Amazonas State legislator and television show host Wallace Souza, center, speaks during a news conference in Manaus, Brazil.

Wallace Souza was a powerful man in Brazil's Wild West — the vast, remote, impoverished and poorly policed Amazon, where the rich hold sway to an extent unusual even in a country as notoriously unequal as Brazil. Reports from the region say the former cop, TV celebrity and local politician lead a gang that arranged killings to bolster his political aspirations and boost the ratings on his true-crime TV show.

"The truth is, they went as far as creating acts," Amazonas state Secretary for Intelligence Thomas Augusto Vasconcelos told reporters "It's been determined the crimes were committed in order to generate news for the program."

Souza has denied all the charges, claiming they're part of a plot by political opponents to discredit him. But he has refused to give up the parliamentary immunity that prevents a state Congressman from being charged in the lower courts. That may not keep the matter out of court, however: The crimes of which Souza is accused are so serious, said Divanilson Cavalcanti, head of the task force investigating the accusations, that judges could elect to break his immunity and try him in a higher court on charges of murder, drug trafficking, illegal weapons possession, tampering with witnesses and involvement in organised crime.

Cavalcanti added that police are also investigating allegations that Souza may have had sexual relations with under-age girls.

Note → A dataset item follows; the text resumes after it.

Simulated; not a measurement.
{"formula": "Sr3NiAs2", "space_group": "Pnma", "property": "orbital make-up of the electronic states", "method": {"name": "r²SCAN+rVV10, with Löwdin's projections of the states", "program": "our DFT code", "known_error": "In our tests on 61 crystals, our DFT code and VASP agreed within 0.05 eV on a centre and 1 point on a share nine times in ten, but another choice of orbitals often changes a share by 10 to 60% of itself, and typically moves a centre by 0.1 eV, or by 0.3 for an early metal's d and 0.7 for a metal's p."}, "notes": ["Our DFT code projects the states on free atoms' orbitals, made orthogonal by Löwdin's method, and our own script averages over energy, so counts and shares are approximate.", "A shell's centre is the mean energy of the middle 80% of its filled states, over all its element's atoms, and its marks are the means around their 10% and 90% points. Its count includes its share of the bonds, so a formally empty shell has one too.", "Energies are from the Fermi level, and states are counted down to −12 eV, or −17 for As 4s and As 4p. A shell may have gaps between its marks, so its centre is a mean and needn't be a level. Weight in a distant band can pull a mark far out, and the centre too.", "Densities of states are of both spins, and are converged to about 5%, except beside narrow peaks and in dips. Those at the Fermi level are averaged over about 0.1 eV, so beside a steep edge they take in its tail.", "The rest of the states lies in shells that aren't named, such as most elements' outer s, or in no orbital, as between the atoms. Most metals' empty p shells aren't projected on, so their neighbours' counts and shares take in part of that weight.", "The empty d shell of Sr is projected on for the shares, and not for the counts.", "The d shell of Sr is wide enough to take in part of the neighbours' states, so its weight at the Fermi level can be too high."], "caution": "The crystal's structure or ground state is in some doubt; see the notes after the results.", "structure": {"cell": {"a": 11.997, "b": 4.366, "c": 12.086}, "sites": [["Sr", "4c", 0.0593, 0.25, 0.1241], ["Sr", "4c", 0.2125, 0.25, 0.8029], ["Sr", "4c", 0.3817, 0.25, 0.0537], ["Ni", "4c", 0.1269, 0.25, 0.363], ["As", "4c", 0.2995, 0.25, 0.4851], ["As", "4c", 0.4694, 0.25, 0.8151]], "relaxed_in": "r²SCAN+rVV10", "starting_structure": "a guess, made by putting other elements into a known structure and scaling its cell"}, "values": {"filled_shells": {"Ni 3d": {"electrons_per_atom": 9.1, "centre_eV": -1.34, "lower_mark_eV": -2.7, "upper_mark_eV": -0.6}, "As 4s": {"electrons_per_atom": 1.8, "centre_eV": -10.68, "lower_mark_eV": -11.0, "upper_mark_eV": -9.5}, "As 4p": {"electrons_per_atom": 4.7, "centre_eV": -2.69, "lower_mark_eV": -4.0, "upper_mark_eV": -1.1}}, "states_at_the_fermi_level_per_eV_per_atom": 0.077, "mean_states_per_eV_per_atom_in_ranges_from_the_fermi_level": {"−1.5 to 0 eV": 0.89, "−0.3 to 0 eV": 0.23, "0 to 0.3 eV": 0.34, "0 to 1.5 eV": 0.52}, "shares_at_the_fermi_level_percent": {"Sr 4d": 38, "Ni 3d": 31, "As 4p": 17, "As 4s": 1, "the rest": 13}, "states_at_the_fermi_level_per_eV_per_atom_of_its_element": {"Sr 4d": 0.059, "Ni 3d": 0.15, "As 4s": 0.002, "As 4p": 0.039}}, "ground_state": {"method": "r²SCAN+rVV10", "program": "our DFT code", "energy_above_hull_meV_per_atom": 120, "magnetic_order": "none"}, "notes_on_the_results": {"notes": ["Within 1.5 eV of the Fermi level the density of states, per eV and atom and averaged over about 0.1 eV, is highest (1.85) at −1.05 eV. It stays above half of that from −1.68 to −0.73 eV, which reaches beyond those 1.5 eV. Within 1.5 eV of the Fermi level it is lowest (0.077) at the Fermi level.", "The remaining notes are on the crystal's structure and ground state.", "The ground state's bands, in r²SCAN+rVV10, touch or overlap only slightly, and that functional can close a real gap."]}, "run_times": {"this_property": ["Our DFT code, r²SCAN+rVV10 single point with density of states, 2 runs (24 atoms, 72 k-points, 540-point k-mesh for the density of states): 3.8 to 5.7 min each on 16 vCPUs (Intel Xeon).", "Of these, the runs added for the analysis of the shells (methods run: r²SCAN+rVV10) used 61 vCPU-minutes.", "Of these, the runs added for the analysis of the Fermi level (methods run: r²SCAN+rVV10) used 91 vCPU-minutes.", "A calculation may also rest on runs that weren't added for it."]}}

"Police arrested his bodyguard and he told us everything," Cavalcanti said in a phone interview from Amazonia. "At first we thought it was all fantasy, but when we checked it out it was all true. They are investigating at least two murders and possibly much more. There could be more to come."

Wallace's son Rafael is currently in custody accused of involvement in at least one of the killings under investigation. His bodyguard and former partner — when both served as cops — has also been arrested, and provided testimony that led police to investigate as many as 15 serious crimes involving the gang since 2007, Cavalcanti said.

The allegations would certainly have made compelling television for Souza's show, Canal Livre. Typical of the many crime shows that air daily across Brazil, the show typically features angry men claiming to speak for the country's poor — those most afflicted by sky-high crime rates — shouting and pointing at the camera while complaining that politicians and the police do little to protect the community.

Souza, on Canal Livre, the lunchtime program he presented with his two brothers, often accused police of incompetence and slated politicians and judges for failing to crack down hard enough on crime. But when the bloodshed slowed to a trickle, investigators charge, Souza commissioned killings to cover on his show and to sustain his electoral claim to be the candidate for voters sick of rampant crime and the incumbents' alleged inability to stop it.

In one case, Souza allegedly ordered a hit and then told his camera crews where and when it would go down to allow them to be first on the scene.

"He wanted to be the saviour," said Cavalcanti. "His ambition was to be chief of police and when the city was calm he ordered killings as a way of stirring things up."

Canal Livre was hugely popular, and Souza ran for state deputy in 1998, winning re-election twice, helped by his TV bully pulpit. His brothers also took advantage of their celebrity and entered politics. One went on to become a city councillor in the state capital Manaus, while the other is currently the city's deputy mayor.

Meanwhile, the lawlessness that permeates the Amazon continues. Several of the judges and government officials involved in the investigation have received death threats are now under 24-hour guard.